Sigmoid, Gaussian, Hyperbolic tangent and secant transfer functions normalize the output signal generated by each node.

A node’s transfer functions serves the purpose of controlling the output signal strength for the node (except for the input layer which uses the inputs themselves). These functions set the output signal strength between 0.0 and 1.0. The input to the transfer function is the dot product of all the node’s input signals and the node’s weight vector. Qnet gives you the option of selecting four transfer functions: the sigmoid, gaussian, hyperbolic tangent and hyperbolic secant. The functions are selectable on a layer-by-layer basis in Qnet and networks can be created that incorporate multigle types. The figure shows the behavior of each function.

This sigmoid function is Qnet’s default transfer function and it is the most widely used function for backpropagation neural networks. The sigmoid function is represented by the mathematical relationship.

1/(1+e-x). The sigmoid function acts as an output gate that can be opened (1) or closed (0). Since the function is continuous, it also possible for the gate to be partially opened (i.e. somewhere between 0 and 1). Models incorporating sigmoid transfer functions often help generalized learning characteristics and yield models with improved accuracy. Use of sigmoid transfer functions can also lead to longer training times.

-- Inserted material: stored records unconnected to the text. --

glassy Ba₀.₅₄Bi₀.₄₆O₀.₄₉N₀.₄₉
functional: ML-r2SCAN with HSE06's shift
remark: a learned potential made the glass; this method failed a lab check
optical constant n at 633 nm: 2.236

AlCa₃La₂Pd₆Zn₂ in P3̄m1, #164
functional: ML-DFT (r2SCAN)
vt: 1.77 km s⁻¹

CaCuGe₂Li in I4̄m2, #119
functional: ML-DFT (r2SCAN)
reflectance dip wavelength: 609 nm

AuB₂V₂ in Immm, #71
functional: ML-DFT (r2SCAN)
(ρλ)_max (worst transport axis): 22.4 ×10⁻¹⁶ Ω m²

BeHfS₅Sr₂ in Cmc2₁, #36
functional: ML-DFT (r2SCAN)
longitudinal piezoelectric g constant maximised over direction: 53 mV m/N

Sn (100)/ZrN (001)
functional: ML-r2SCAN+rVV10
remark: this method failed a lab check
adhesion work (no more than twice the surface energy of the metal): 1.20 J/m2

BiNiO2Br in P21/m
functional: ML-DD-r2SCANH with spin-orbit coupling
Eg^dir − Eg (DD-r2SCANH): 0.132 eV

Mn3Ni4Al in I4/mmm
functional: ML-DFT (r2SCAN)
degree of transport spin polarisation: 74 %

NdPt₇ in Fm3̄m, #225
functional: ML-DFT (r2SCAN)
root mean square (RMS) electron velocity on the Fermi surface: 3.95 ×10⁵ m/s

CaP₂SrZn in Cmc2₁, #36
functional: ML-r2SCAN+rVV10
specific heat capacity at constant volume cV (T = 298 K): 0.452 J/g·K

Na2Ac2Zr2Ti3O14 in P21
functional: ML-r2SCAN shifted to the HSE06 gap
ideal solar cell efficiency η (thickness L = 0.5 μm, direct absorption): 0.0 %

Au₃Pd₃SrW₄ in R3̄m, #166
functional: ML-DFT (r2SCAN)
highest plasma frequency ωp in any direction: 4.13 eV

Br₁₂Cs₃Gd₂K₃ in I4₁/amd, #141
functional: ML-r2SCAN+rVV10
energy difference from the first conduction band to the next with the same spin: 0.01 eV

Pd12Mn3Ag in P4/mmm
functional: ML-DFT (r2SCAN)
lightness (L*): 81.9

Na3SbTe3 in P213
functional: ML-r2SCAN+rVV10
energy offset between the first and second valence bands: 0.000 eV

CoGeLu in P4/nmm, #129, neutral Co vacancy, Co-rich conditions
functional: ML-DFT (r2SCAN)
formation energy without structural relaxation: 0.95 eV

The gaussian transfer function significantly alters the learning dynamics of a neural network model. Where the sigmoid function acts as a gate (opened, closed or somewhere in-between) for a node’s output response, the gaussian function acts like a probabilistic output controller. Like the sigmoid function, the output response is normalized between 0 and 1, but the gaussian transfer function is more likely to produce the “in-between state”. It would be far less likely, for example, for the node’s output gate to be fully opened (i.e. an output of 1). Given a set of inputs to a node, the output will normally be some type of partial response. That is the output gate will open partially. Gaussian based networks tend to learn quicker than sigmoid counterparts, but can be prone to memorization.

The hyperbolic function counterparts to the sigmoid and gaussian functions are the hyperbolic tangent and hyperbolic secant functions. The hyperbolic tangent is similar to the sigmoid but can exhibit different learning dynamics during training. It can accelerate learning for some models and also have an impact on predictive accuracy. Experimenting with transfer functions for each individual model is the only conclusive method to determine if any of the non-sigmoid transfer functions will offer both good learning and accuracy characteristics.

For most modeling tasks, the sigmoid function should at least be a baseline model to measure results. A general rule of thumb is that the sigmoid will produce the most accurate model; but be slower learning. If you intend to frequently train similar models and training speed is critical, different combinations of transfer functions, including hybrid networks, are worth investigating to find faster training models that exhibit acceptable accuracy.